2.    CREDIT FACILITIES.

      2.1 LOANS. Coast will make loans to Borrower (the "Loans"), in amounts and
in percentages to be determined by Coast in its good faith discretion, up to the
Credit Limit, provided no Default or Event of Default has occurred and is
continuing. In addition, Coast may create reserves against or reduce its advance
rates based upon Eligible Receivables or Eligible Inventory without declaring a
Default or an Event of Default if it determines that there has occurred a
Material Adverse Effect.

3.    INTEREST AND FEES.

      3.1 INTEREST. All Loans and all other monetary Obligations shall bear
interest at the rate shown on the Schedule, except where expressly set forth to
the contrary in this Agreement. Interest shall be payable monthly, on the last
day of the month. Interest may, in Coast's discretion, be charged to Borrower's
loan account, and the same shall thereafter bear interest at the same rate as
the other Loans. Regardless of the amount of Obligations that may be outstanding
from time to time, Borrower shall pay Coast Minimum Monthly Interest during the
term of this Agreement with respect to the Receivable Loans and the Inventory
Loans in the amount set forth on the Schedule.
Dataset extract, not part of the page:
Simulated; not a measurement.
{"formula": "Ag3P11", "space_group": "Cm", "property": "relaxed structure and formation energy", "method": {"name": "r²SCAN", "program": "dft", "known_error": "On compounds other than oxides and halides in our tests, it missed measured formation enthalpies by 0.06 eV per atom and volumes by 1.6% on average. Its competing phases and elements may have used one too. Put on one zero, their energies agreed within 0.13 meV per atom in nine of ten, but about one magnetic run in fifty ended in another state."}, "notes": ["A learned potential took the relaxation's first steps, and DFT finished it. No distortion of lower symmetry was looked for, except any that an order of spins or orbitals brings, so the crystal may be unstable against one.", "The hull is built from a list of measured and predicted phases of these elements, in the same method. Most of those were relaxed by a learned potential and then loosely by DFT, which in a few left the potential's cell as it was.", "In our tests the cohesive energies of 22 transition metals missed by 0.4 eV per atom on average, and a compound carries its elements' errors in proportion.", "A label such as Ag1 counts that element's sites, in the structure's order.", "The formation energy is relative to fcc Ag and black P (measured enthalpies usually start from red P or else from white P, which lies higher).", "Our list of phases has no other structure of this formula, so none was compared."], "values": {"formation_energy_eV_per_atom": -0.06, "energy_above_hull_meV_per_atom": 0, "cohesive_energy_eV_per_atom": 3.33, "band_gap_eV": 0.97, "gap_is_direct": false, "least_direct_gap_eV": 1.39, "density_g_per_cm3": 3.84, "volume_Å3_per_atom": 20.54, "magnetic_order": "none", "dimensions_of_bonding": 3, "is_polar": true, "nearest_neighbours_Å": {"P–P": 2.18, "Ag–P": 2.48}, "neighbours": {"Ag1": "4 P (1 at 2.54, 2 at 2.57 and 1 at 2.61 Å) [AgP₄, with angles of 92, 107, 108 and 146°]", "Ag2 and Ag3": "4 P at 2.48 to 2.54 Å [AgP₄, with angles of 94 to 138°]", "P1, P2 and P3": "2 P at 2.18 to 2.19 Å (101 to 116° apart) and 2 Ag at 2.48 to 2.61 Å", "P4, P5 and P7": "3 P at 2.18 to 2.25 Å and 1 Ag at 2.50 to 2.57 Å", "P6": "3 P (1 at 2.20, 1 at 2.21 and 1 at 2.27 Å)"}, "shortest_distances_of_other_pairs_Å": {"Ag–Ag": 3.73}, "lowest_mixture_of_other_formulas": [{"formula": "Ag2P7", "space_group": "C2/m", "share_of_atoms": 0.94, "formation_energy_eV_per_atom": -0.055, "structure_is_by_analogy": true}, {"formula": "AgP10", "space_group": "P-1", "share_of_atoms": 0.06, "formation_energy_eV_per_atom": -0.035, "structure_is_by_analogy": true}], "energy_above_that_mixture_meV_per_atom": -6}, "measured": ["Measured at an unlisted temperature: a = 12.999 Å, b = 7.555 Å, c = 6.612 Å and β = 118.84° (source paper unknown; COD 4331410). The relaxed volume is 1.1% larger. In the measured cell, the relaxed fractional coordinates put every atom within 0.05 Å of its measured place.", "Measured: density 3.88 g/cm³ (monoclinic, X-ray density, X-ray diffraction).", "Measured: volume 20.31 Å³/atom (diffraction)."], "structure": {"cell": {"a": 13.049, "b": 7.587, "c": 6.637, "beta": 118.92}, "sites": [["Ag", "2a", 0, 0, 0], ["Ag", "2a", 0.2921, 0, 0.0269], ["Ag", "2a", 0.589, 0, 0.7982], ["P", "2a", 0.0832, 0, 0.7245], ["P", "2a", 0.4917, 0, 0.0485], ["P", "2a", 0.8104, 0, 0.0399], ["P", "4b", 0.0209, 0.2443, 0.5272], ["P", "4b", 0.0802, 0.2713, 0.2622], ["P", "4b", 0.2627, 0.3507, 0.498], ["P", "4b", 0.3333, 0.2775, 0.2676]], "relaxed_in": "r²SCAN", "before_relaxation": {"source": "a measured one from the Crystallography Open Database", "space_group": "Cm", "cell": {"a": 12.999, "b": 7.555, "c": 6.612, "beta": 118.84}, "sites": [["Ag", "2a", 0, 0, 0], ["Ag", "2a", 0.2904, 0, 0.0227], ["Ag", "2a", 0.5892, 0, 0.8044], ["P", "2a", 0.0815, 0, 0.7233], ["P", "2a", 0.4915, 0, 0.051], ["P", "2a", 0.8112, 0, 0.0452], ["P", "4b", 0.0193, 0.2471, 0.5304], ["P", "4b", 0.0807, 0.2733, 0.2673], ["P", "4b", 0.2637, 0.3496, 0.5074], ["P", "4b", 0.3324, 0.277, 0.2718]]}}, "notes_on_the_results": {"notes": ["Through its 4 P, each Ag shares corners with 2 Ag (Ag–P–Ag 96 to 142°).", "The relaxed crystal is itself among the listed phases, one from the Materials Project, and the Materials Project or the COD lists a sample in its space group.", "No moments survive from a start with parallel spins.", "The band gap is indirect, from Γ to a point near k = (0.36, 0.32, −0.36). The least direct gap lies at Γ. Here k is in the reciprocal axes of the conventional cell.", "At its size, the gap in r²SCAN is typically 20 to 40% too narrow, by our tests, and can be under half the real one."]}, "run_times": {"relaxation_and_ground_state": ["r²SCAN single point (14 atoms, 30 k-points, spin-polarised): 13 s on 4 vCPUs (AMD EPYC).", "r²SCAN single point, 2 runs (14 atoms): 7 s (144 k-points) and 8 s (192 k-points) on 16 vCPUs (AMD EPYC).", "r²SCAN relaxation (14 atoms, 72 k-points, 7 steps): 11 s on 16 vCPUs (AMD EPYC).", "r²SCAN single point with band energies, 3 runs (14 atoms, 75 k-points): from 8 s (bands at 39 k-points) to 14 s (bands at 113 k-points) on 16 vCPUs (AMD EPYC), summing to 32 s.", "Together these used 16 vCPU-minutes."]}}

      3.2 FEES. Borrower shall pay Coast the fees shown on the Schedule, which
are in addition to all interest and other sums payable to Coast and are deemed
fully earned and are nonrefundable.

4.    SECURITY INTEREST.

      To secure the payment and performance of all of the Obligations when due,
Borrower hereby grants to Coast a security interest in all of Borrower's
interest in the following, whether now owned or hereafter acquired, and wherever
located: All Receivables, Inventory, Equipment, Investment Property, and General
Intangibles, including, without limitation, all of Borrower's Deposit Accounts,
patents, copyrights, contracts and intellectual property relating to Borrower's
business, goods, services and technology, and all money, and all property now or
at any time in the future in Coast's possession (including claims and credit
balances), and all proceeds of any of the foregoing (including proceeds of any
insurance policies, proceeds of proceeds, and claims against third parties), all
products of any of the foregoing, and all books and records related to any of
the foregoing (all of the foregoing, together with all other property in which
Coast may now or in the future be granted a lien or security interest, is
referred to herein, collectively, as the "Collateral").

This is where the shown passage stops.